Record Funds Management Limited (“RFML”) was the responsible entity of AWPF from 1 July 2006 to 23 February 2009.

Both RFML and AFML were subsidiaries of the Allco Financial Group Limited (“Allco”). Further, both AFML and RFML had common directors who sat on both boards.

On 15 December 2006, AFML entered in a Loan Agreement with RMFL, on agreed terms that AFML loaned RMFL the sum of $109,687,077 (“the Loan Agreement”). The Loan Agreement had a fixed repayment date of 31 January 2009 (“the fixed repayment rate”). This transaction was entered into by AFML in order to manage stamp duty obligations.

RFML used the loan advance to redeem AFML’s units. Consequently, AFML was no longer a unit holder of AWPF, as its beneficial equity interest was converted into a loan.

Following entry into the Loan Agreement, “its terms and effect were perceived to be somewhat problematic”.

On 1 February 2007, AFML and RFML executed a Deed of Amendment which varied the Loan Agreement. These amendments effectively deferred the repayment of the loan to a “variable repayment date” subject to the satisfaction of various pre-conditions. This new repayment date was described by the Court as “not arrived and, by all accounts, is not imminent.”

On 23 February 2009, RFML ceased to be the responsible entity for the AWPF, and the Defendant, Trust Company (RE Services) Limited (“TCL”), was the new the responsible entity for the AWPF.

Subsequent to the events of the Global Financial Crisis, the creditors of Allco resolved to place almost all of the companies in its structure into liquidation on 26 May 2009[1].

Proceedings were subsequently commenced by the Receivers on behalf of AFML against TCL to set aside the Deed of Amendment.

It should be noted that there was no provision in AFML’s Articles of Association that authorised the common directors’ conduct, nor were there any members’ resolutions which authorised the aforementioned transactions.

2. The Court’s Decision

Justice Hammerschlag of the Supreme Court of New South Wales ordered that a Receiver was entitled to rescind (i.e. cancel) the Loan Agreement, Deed of Amendment and the redemption of the $109,687,077 funding units.

In arriving at this Decision, we refer to the following comments by Justice Hammerschlag:

  • In reference to the Director’s fiduciary duty to act in the best interests of the company under their care:

“The rule is so strictly adhered to that no question is allowed to be raised as to the fairness or unfairness of a contract entered into”; and

  • “Unless the articles of association of the company otherwise provide, a contract made in breach of this fiduciary duty, will be voidable at the option of the company unless the director makes a full disclosure of the nature of his interest in the contract of the members of the company, in general meeting, who must approve the contract by ordinary resolution. A provision in the articles may validate a contract which would otherwise be voidable under the general law.”
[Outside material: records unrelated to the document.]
Experimentally, FePt (P4/mmm) has a net moment of 1.7 μB/atom.
Task: estimate the LDA (VWN) result for L10 iron platinum (P4/mmm, No. 123).
Answer: magnetization M 1.57 μ_B/atom

Task: estimate the DFT-r2SCAN result for rhombohedral Li3Ga2 (R-3m, No. 166) (using the Li3Al2 cell parameters).
Answer: average DOS within approximately ±0.2 eV of the Fermi level 0.187 states/eV per atom

Experimentally, SiO2 (Fd-3m) has a volume of 15.04 Å³/atom (diffraction).
Task: estimate the MACE-MPA-0+D3(BJ) (machine-learned potential) result for cubic SiO2 (silicon(IV) oxide) (Fd-3m, No. 227).
Answer: average volume per atom 17.2 A^3/atom

Q: What does MACE-MPA-0 (machine-learned potential) give for orthorhombic LuY2N3 (Immm, No. 71)?
A: The arithmetic mean of the Voigt and Reuss shear moduli is 123.3 GPa, the E_Hill is 293.8 GPa, the Hill-averaged Poisson ratio is 0.191, the longitudinal acoustic velocity (polycrystalline average) is 6.520 km s⁻¹, the v_t (polycrystal) is 4.029 km s⁻¹ and the θ_D^el is 544.1 K.

Task: estimate the MACE-MPA-0 (machine-learned potential) result for FeMn2Ni3 (P4mm) (remark: without LO-TO splitting).
Answer: highest Γ-point phonon frequency 228 cm⁻¹

Task: estimate the DFT-PBEsol result for GaAlN2 (P3m1) (+2% biaxial strain in the (0001) plane, other dimensions held).
Answer: hole conductivity effective mass (directional harmonic mean) 0.899 m0, total energy per atom referenced to zero strain 12.67 meV per atom and mean in-plane normal stress in the tension-positive convention 9.079 GPa

Q: What does DFT-PBE give for cubic PbTiS3 (Pm-3m, No. 221)?
A: The average volume per atom is 21.8 A^3/atom.

Q: What does rev-vdW-DF2 give for trigonal ReMo3S5Te3 (P3m1, No. 156)?
A: The ρ is 7.025 g/cm3, the mean NN distance is 2.525 Å, the lattice constant a is 3.268 Å, the cell parameter along the c axis is 26.00 Å and the average distance from the Re site to its 6 nearest neighbors is 2.721 Å.

Q: What does PBE+U give for monoclinic Cs2Fe2Ta4O13 (C2/m, No. 12)?
A: The formation energy is -2.86 eV/atom.

Q: What does AM05 give for C15 ZrV2 (Fd-3m, No. 227) ((001) biaxial strain, ε_∥ = +2.4%, ε_⊥ = 0)?
A: The average DOS within approximately ±0.2 eV of the Fermi level is 2.217 states/eV per atom, the total energy per atom referenced to zero strain is 17.99 meV per atom and the mean in-plane normal stress in the tension-positive convention is 6.642 GPa.

Q: What does DFT (LDA) give for hexagonal Ni6PSn2 (P-62m, No. 189)?
A: The average volume per atom is 12.6 A^3/atom.

Task: estimate the DFT-PBEsol result for tetragonal Ba2GaTaO6 (P4/mmm, No. 123) (-1.2% (100) biaxial strain) (remark: without LO-TO splitting).
Answer: highest Γ-point phonon frequency 733 cm⁻¹

Q: What does vdW-DF-C09 give for tetragonal Ca2NbPbO6 (P4/mmm, No. 123)?
A: The average DOS within approximately ±0.2 eV of the Fermi level is 0.088 states/eV per atom.

Q: What does DFT-r2SCAN give for NaTlNiO2 (P21/c)?
A: The magnetization M is 0.00 μ_B/atom.

Task: estimate the DFT-PBE result for cubic Ca3BaS (Pm-3m, No. 221).
Answer: formation energy -0.63 eV/atom

Q: What does MACE-MPA-0 (machine-learned potential) give for tetragonal LiZnSb (lithium zinc antimonide) (P4/nmm, No. 129) (+1% (100) biaxial strain)?
A: The average volume per atom is 21.2 A^3/atom.

Task: estimate the DFT-PBEsol result for CsCl-type IrAl.
Answer: average volume per atom 13.3 A^3/atom

Task: estimate the SCAN result for monoclinic PbGe2SiO8 (P2, No. 3) (remark: doubtful).
Answer: hole conductivity effective mass (directional harmonic mean) 2.434 m0

Q: What does DFT-r2SCAN give for trigonal NbBGe2 (P3m1, No. 156)?
A: The formation energy is 0.22 eV/atom.

Task: estimate the DFT-PBEsol result for tetragonal BaSrRu2O6 (P4/mmm, No. 123) (-1.5% (100) biaxial strain) (remark: doubtful).
Answer: average DOS within approximately ±0.2 eV of the Fermi level 0.617 states/eV per atom and largest on-site spin moment 0.973 μB

Task: estimate the PBE+SOC result for hexagonal close-packed lutecium.
Answer: average DOS within approximately ±0.2 eV of the Fermi level 1.646 states/eV per atom and average band velocity magnitude at E_F 2.962 10⁵ m/s

Experimentally, TlMnF4 (phase not stated) has an ordered moment of 3.13 μB (for Mn, 1.34 K, neutron powder diffraction).
Q: What does revPBE give for cubic TlMnF4 (P-43m, No. 215)?
A: The largest on-site spin moment is 3.747 μB.

Task: estimate the MACE-MPA-0 (machine-learned potential) result for tetragonal BaCuNiP2 (I-4m2, No. 119).
Answer: stiffness matrix element C44 35.99 GPa

Task: estimate the DFT-PBEsol result for hexagonal Ta2VN3 (P-6, No. 174).
Answer: average volume per atom 10.5 A^3/atom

The practical effect of this Decision meant that the AFML’s loan (the conditions for repayment of which were not likely to be satisfied) was set aside, and AFML’s significant beneficial equity interest in the fund was restored.

3. Our Comments

While there are plenty of lessons to take from this Decision, we comment as follows:

  • Arguably, the Directors’ actions were made in consideration of the interests of the entire Allco Group. However, their individual duties to the separate legal entities of AFML and RFML were “in conflict”. This decision again emphasises the high standard of a director’s duty to a company under their care
  • While the issue of the directors’ personal liability was not specifically addressed in the Decision, we note that in certain circumstances, a director can be personally liable for breaches of their Fiduciary and Statutory Duties under the Corporations Act 2001 (Cth) (“the Act”) (or, in the case of Not-For-Profits, under the Australian Charities and Not-for-Profits Commission Act 2012 (Cth));
  • Under the Act it is possible for members of a Company to consent to Related Party Transactions (though such steps were not taken in this case); and
  • Justice’s Hammerschlag’s comment in relation to the provisions of a company’s Articles of Association being able to “validate” transactions which would otherwise be voidable under general law is a reminder for companies to review their Articles of Association or Constitution and make any amendments if necessary (emphasis added).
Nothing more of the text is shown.